How to apply your SWOT analysis results
Take your results and study them. Ask yourself what you can do to utilise this fully. What you have in your hand is gold, so make sure you make full use of the tool you have.
Match your strengths and opportunities and take MASSIVE ACTION in those areas. The more action you take, the better result you’ll get. Taking action in these areas immediately may give you an advantage over your competitors who are still sunning themselves or on leave.
If you find that taking action is a problem for you, then this is something to add to your weaknesses… A lot of businesses fail due to lack of action. If you can’t act because something is holding you back, or you have fear around putting yourself out there and taking the bull by the horns, then it is vital that you get this sorted as quickly as possible.
Once you have done this and identified the areas to take MASSIVE ACTION in immediately, match your weaknesses with your threats to assess the issues and problems to improve on. It is very possible to find ways to turn your weaknesses into strengths and your threats into opportunities. Let’s look at this closer.
What do I do with my weaknesses?
What are the weaknesses you wrote down? Look at each of them carefully and see what positive things you could extract from them. For example, if one of your weaknesses was a poor mindset around money, then something positive you could do would be to seek out someone to help you in that area.
If like a lot of business owners I know, you have issues with staff and one of your weaknesses was the ability to deal with that effectively, then that would be a perfect opportunity to hire a negotiator or gain the skills you needed to be able to deal with this better.
Imagine if you had your values and your staff’s values completely aligned. All working towards a common goal to achieve what you have planned for your business. How would that benefit you if the people working for you were all on the same page and all working towards the same values and results? It can be done, you know.
Having a clear mind and a positive outlook can certainly turn most weaknesses into strengths. Being able to negotiate and compromise possible threats into win-win situations can not only eliminate these but can also turn them into amazing opportunities that you didn’t know existed.
If you want to really take your business to the highest level, I recommend doing this exercise at least every few months. As your business grows, you’ll find new strengths and opportunities, and as we are all like an onion with many layers to unpeel, you’ll also find new weaknesses and threats.
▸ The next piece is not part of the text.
r2SCAN meta-GGA predicts that Dion–Jacobson CsBa2Nb3O10 has an electrons per atom (filled shells, Cs 5p) of 6.0, a band centre from the valence band top (filled shells, Cs 5p) of -6.48 eV, an electrons per atom (filled shells, Ba 5p) of 5.9, a band centre from the valence band top (filled shells, Ba 5p) of -10.16 eV, an electrons per atom (filled shells, Nb 4d) of 2.6 and a band centre from the valence band top (filled shells, Nb 4d) of -3.41 eV. r2SCAN+U predicts that Cs2Cr(SO4)2·6H2O in #14 has an electrons per atom (filled shells, S 3p) of 1.2, a band centre from the valence band top (filled shells, S 3p) of -8.65 eV, an electrons per atom (filled shells, O 2p) of 4.9 and a band centre from the valence band top (filled shells, O 2p) of -6.00 eV. r2SCAN meta-GGA predicts that Al2SnO5 in Cmcm has an electrons per atom (filled shells, O 2p) of 5.1 and a band centre from the valence band top (filled shells, O 2p) of -2.23 eV. r2SCAN meta-GGA predicts that Na2Zn(PO4)(OH) in #14 has an electrons per atom (filled shells, O 2p) of 5.2 and a band centre from the valence band top (filled shells, O 2p) of -2.45 eV. r2SCAN+rVV10 predicts that Sb2I2F11 in #5 has an electrons per atom (filled shells, F 2p) of 5.6 and a band centre from the Fermi level (filled shells, F 2p) of -4.09 eV. r2SCAN meta-GGA gives AgBiCdF6 in #174 an electrons per atom (filled shells, Cd 4d) of 10, a band centre from the valence band top (filled shells, Cd 4d) of -6.38 eV, an electrons per atom (filled shells, F 2p) of 5.7 and a band centre from the valence band top (filled shells, F 2p) of -3.46 eV. r2SCAN meta-GGA predicts that Hf3GeC in #63 has an electrons per atom (filled shells, Hf 5d) of 3.0, a band centre from the Fermi level (filled shells, Hf 5d) of -2.45 eV, an electrons per atom (filled shells, Ge 4s) of 1.3, a band centre from the Fermi level (filled shells, Ge 4s) of -9.15 eV, an electrons per atom (filled shells, Ge 4p) of 3.1 and a band centre from the Fermi level (filled shells, Ge 4p) of -3.01 eV. r2SCAN+rVV10 predicts that InOF in #59 has an electrons per atom (filled shells, F 2p) of 5.5 and a band centre from the valence band top (filled shells, F 2p) of -3.64 eV. r2SCAN meta-GGA gives LaZn2GaGe in #129 an electrons per atom (filled shells, La 5d) of 2.4, a band centre from the Fermi level (filled shells, La 5d) of -2.92 eV, an electrons per atom (filled shells, La 4f) of 0.2, a band centre from the Fermi level (filled shells, La 4f) of -1.81 eV, an electrons per atom (filled shells, Zn 3d) of 9.9 and a band centre from the Fermi level (filled shells, Zn 3d) of -8.03 eV. r2SCAN meta-GGA predicts that SrYNi2P2 in #164 has an electrons per atom (filled shells, Y 4d) of 2.1, an electrons per atom (filled shells, Ni 3d) of 9.0, a band centre from the Fermi level (filled shells, Ni 3d) of -1.81 eV, an electrons per atom (filled shells, P 3p) of 4.2 and a band centre from the Fermi level (filled shells, P 3p) of -3.57 eV. r2SCAN+rVV10 predicts that C4H8CdCl2N8 in #14 has an electrons per atom (filled shells, H 1s) of 0.5, a band centre from the valence band top (filled shells, H 1s) of -7.54 eV, an electrons per atom (filled shells, Cl 3p) of 5.7 and a band centre from the valence band top (filled shells, Cl 3p) of -1.45 eV. r2SCAN+rVV10 predicts that K4La3CeS8 in #166 has an electrons per atom (filled shells, K 3p) of 6.0, a band centre from the valence band top (filled shells, K 3p) of -14.38 eV, an electrons per atom (filled shells, La 5d) of 1.7, an electrons per atom (filled shells, La 4f) of 0.2, a band centre from the valence band top (filled shells, La 4f) of -2.47 eV and an electrons per atom (filled shells, Ce 5d) of 1.7. r2SCAN meta-GGA predicts that Ba6CuAu3 in P21/m has an electrons per atom (filled shells, Ba 5p) of 6.0, a band centre from the Fermi level (filled shells, Ba 5p) of -14.55 eV, an electrons per atom (filled shells, Cu 3d) of 9.9, a band centre from the Fermi level (filled shells, Cu 3d) of -2.71 eV, an electrons per atom (filled shells, Au 5d) of 9.8 and a band centre from the Fermi level (filled shells, Au 5d) of -4.78 eV. r2SCAN meta-GGA gives NiPt6Cu2 in #69 an electrons per atom (filled shells, Ni 3d) of 8.6, a band centre from the Fermi level (filled shells, Ni 3d) of -2.28 eV, an electrons per atom (filled shells, Pt 5d) of 9.0, a band centre from the Fermi level (filled shells, Pt 5d) of -3.27 eV, an electrons per atom (filled shells, Cu 3d) of 9.7 and a band centre from the Fermi level (filled shells, Cu 3d) of -2.46 eV. r2SCAN+rVV10 predicts that LaHBrF in #166 has an electrons per atom (filled shells, Br 4p) of 5.3, a band centre from the valence band top (filled shells, Br 4p) of -1.21 eV, an electrons per atom (filled shells, F 2p) of 5.5 and a band centre from the valence band top (filled shells, F 2p) of -4.55 eV. r2SCAN+rVV10 predicts that C18H8Cl2F3N5O2 in #2 has an electrons per atom (filled shells, C 2p) of 2.6, a band centre from the valence band top (filled shells, C 2p) of -5.08 eV, an electrons per atom (filled shells, H 1s) of 0.7, a band centre from the valence band top (filled shells, H 1s) of -5.97 eV, an electrons per atom (filled shells, O 2p) of 4.4 and a band centre from the valence band top (filled shells, O 2p) of -3.39 eV.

Doing this every few months will identify these quickly, and then you’ll be able to deal with them so much better.
You could even consider doing this more often too. For example, if you were to do this exercise each time you started a new goal or project, you could work out very quickly exactly what you needed to gain to achieve this particular goal that much sooner.
Imagine having a clear picture of this before starting your next project or goal? What insights would you see and what action steps would you be able to put in place to ensure its complete success? Consider for a moment the laser focus you could have with this knowledge before you started? This would surely be an amazing recipe for success.